As the minister has indicated, we would anticipate that with the local provision schedules coming on line that we are increasingly getting advice and comments from local government using the SPPs as to why things are phrased a certain way and what do they mean. We are addressing those as we go and if something needs to be addressed now we can do that through some of those amendments to the SPPs that parliament passed recently. We can also feed them into the longer-term review if we think it is a bigger issue that needs some consideration.
Dr WOODRUFF - Minister, one of the things the previous planning minister, Mr Gutwein, did not adopt from the draft SPP provision amendments from the Planning Commission's recommendations of February 2017 was a review of the State Coastal Policy.

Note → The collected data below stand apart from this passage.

| formula | symmetry | case | theory | remark | result |
|---|---|---|---|---|---|
| monoclinic YMg₂TaO₆ | #7 | - | ML-HSE06 | - | estimated bandgap 5.98 eV |
| YGa3O6 | P2/c | (010) surface | ML-r²SCAN | - | ionization energy 6.91 eV |
| GaHf gate on amorphous HfSiO₄ | - | - | ML-r²SCAN | a learned potential made the glass | work of separation with slabs frozen at the interface geometry 1.47 J/m² |
| Hf2Rh5GeB2 | Amm2 | - | ML-r²SCAN | - | estimated bandgap 0.00 eV |
| orthorhombic perovskite-structured LaScO₃(010)/Zr(0001) interface | - | - | ML-r2SCAN+rVV10 | this method failed a lab check | ideal work of separation 2.35 J/m² |
| junction between Ga₀.₇₅In₀.₂₅N and In₀.₁₂₅Al₀.₅₆₂₅Ga₀.₃₁₂₅N on a (0001) GaN substrate | - | - | ML-HSE06 with spin–orbit coupling | this method failed a lab check | ΔEc (In₀.₁₂₅Al₀.₅₆₂₅Ga₀.₃₁₂₅N relative to In₀.₂₅Ga₀.₇₅N) 0.94 eV |
| (100) tetragonal ScNbSn surface | #129 | - | ML-r²SCAN | - | workfunction 3.80 eV |
| cubic AcO(NO₃) | #198 | - | ML-r²SCAN | - | electron band mass 14.8 m₀ |
| triclinic Zn₂Si₅O₁₂ | #1 | - | ML-GW (G0W0 from r2SCAN) | - | estimated bandgap 7.63 eV |
| monoclinic TmBi₃Se₆ | #11 | Bi_Se center | ML-r2SCAN+rVV10 with HSE06 band edges | further charges may be stable; 4f levels left out | (-/0) charge transition level above the VBM 0.25 eV |
| monoclinic Zn₂V₂O₇(110) on a trigonal La₂O₃(0001) substrate | - | - | ML-r2SCAN+rVV10 | this method failed a lab check | ideal work of separation 1.36 J/m² |
| La0.5Y0.5Al0.25In0.75O3/PbHfO3 on PbZr0.25Ti0.75O3(001) | - | - | an ML model of a dielectric-dependent hybrid with spin–orbit coupling | this method failed a lab check | ΔEc (PbHfO₃ relative to La₀.₅Y₀.₅Al₀.₂₅In₀.₇₅O₃) -1.39 eV |
| orthorhombic Na₃Ti₆ZnGeN₁₁ | #63 | - | ML-r²SCAN | - | bulk modulus 175 GPa |
| C13H18N6O | P-1 | - | ML-r2SCAN+rVV10 | - | E_f -0.09 eV per atom |
| graphite–single-layer PtTe₂ interface | - | - | ML-r2SCAN+rVV10 | - | unrelaxed interfacial cleavage energy 0.28 J/m² |
| aluminum containing dissolved chlorine at 550 kelvin | - | - | ML-r²SCAN | - | free energy of solute segregation to grain boundaries -1.41 eV |
| triclinic Pb₁₀H₁₆Cl₂O₇ | #1 | - | ML-r2SCAN+rVV10 | - | electron band mass 1.00 m₀ |
| a-Hf₀.₈₂Ge₀.₁₈O₂ | - | - | ML-r2SCAN with HSE06's shift | a learned potential made the glass; this method failed a lab check | estimated optical gap E_opt from Tauc extrapolation 5.32 eV |
| (010) orthorhombic SrSbO₂Cl surface | #63 | from the bulk band edges | ML-HSE06 | - | ionization energy 6.52 eV |
| trigonal Li₂CrO₃ | #162 | absolute temperature 300 K | ML-r2SCAN+U | - | isotopically pure lattice thermal conductivity 8.2 W m-1 K-1 |
| ScTa2BiSb4H12O12 | P4/nmm | - | ML-HSE06 | - | optical dielectric constant 4.71 |
| orthorhombic ZnAs(010) grown on cubic CdSe(110), lattice match 2 | - | - | ML-r2SCAN+rVV10 with HSE06 band edges | - | ΔEv (ZnAs relative to CdSe) 1.15 eV |
| V4Sc3Ni | Pmmm | - | ML-r²SCAN | - | plasma frequency ωp 2.28 eV |
| rhombohedral Li₂Tl₄Fe₃Br₁₂ | #160 | - | ML-HSE06 | - | estimated bandgap 2.93 eV |
| tetragonal Ba₂La₂Cu₂Ti₂O₁₁ | #123 | - | ML-r²SCAN | - | modulus of rigidity (G) 81 GPa |
| orthorhombic Ag₂SnSO₂ | #36 | Va_Ag center | ML-DD-RSH-CAM | further charges may be stable | (-/0) charge transition level above the VBM 0.48 eV |
| trigonal FeNbSe₃ | #163 | - | ML-r2SCAN+rVV10 | without LO-TO splitting | top zone-centre optical mode 281 cm-1 |
| junction between Ga₀.₅₆₂₅In₀.₄₃₇₅Sb and InSb₀.₀₆₂₅As₀.₉₃₇₅ on a (001) GaSb substrate | - | - | ML-HSE06 with spin–orbit coupling | this method failed a lab check | ΔEc (InAs₀.₉₃₇₅Sb₀.₀₆₂₅ relative to In₀.₄₃₇₅Ga₀.₅₆₂₅Sb) -0.79 eV |
| IrTe₂/diamond(111) Schottky junction | - | - | ML-r²SCAN | - | interface energy 3.66 J/m² |
| tetragonal Zr₂TaSe | #129 | - | ML-r2SCAN, quasi-harmonic to first order | - | mean linear thermal expansion coefficient at 300 K from r2SCAN 9.6 ppm/°C |
| Hf-ended orthorhombic perovskite-structured SrHfO₃(101)/Ir(001) interface | - | - | ML-r2SCAN+rVV10 with HSE06 band edges | - | n-type SBH 3.14 eV |
| (0001) trigonal HgRuO₃ surface | #162 | - | ML-r2SCAN+rVV10 | - | ionization energy 5.32 eV |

This is clearly becoming a pressing issue for Tasmania, with changing conditions around the state, and lots of properties experiencing threat from coastal erosion and infrastructure. What are you doing, and planning to do, to review the State Coastal Policy? Is this in your time frame for the next year?
Mr JAENSCH - Thank you. The State Coastal Policy is technically in the Premier's portfolio of responsibilities - the State Policies and Projects Act - so I won't answer on his behalf. I consider that there are a range of matters relating to coastal policies and other areas of planning policy -
CHAIR - The time for scrutiny has expired. I will allow you to add to the answer you wanted to before we break, minister.
Mr JAENSCH - Thank you. I need to add to an answer I provided to Dr Woodruff regarding the UTAS environmental health officer workforce report. My office advises me that we do have a copy of that report. I will dig it out and take some more advice on the content of that report. It is not that I haven't seen it. My office has seen it and I will certainly go back to it now, off the back of our discussion Dr Woodruff, as soon as possible after Estimates.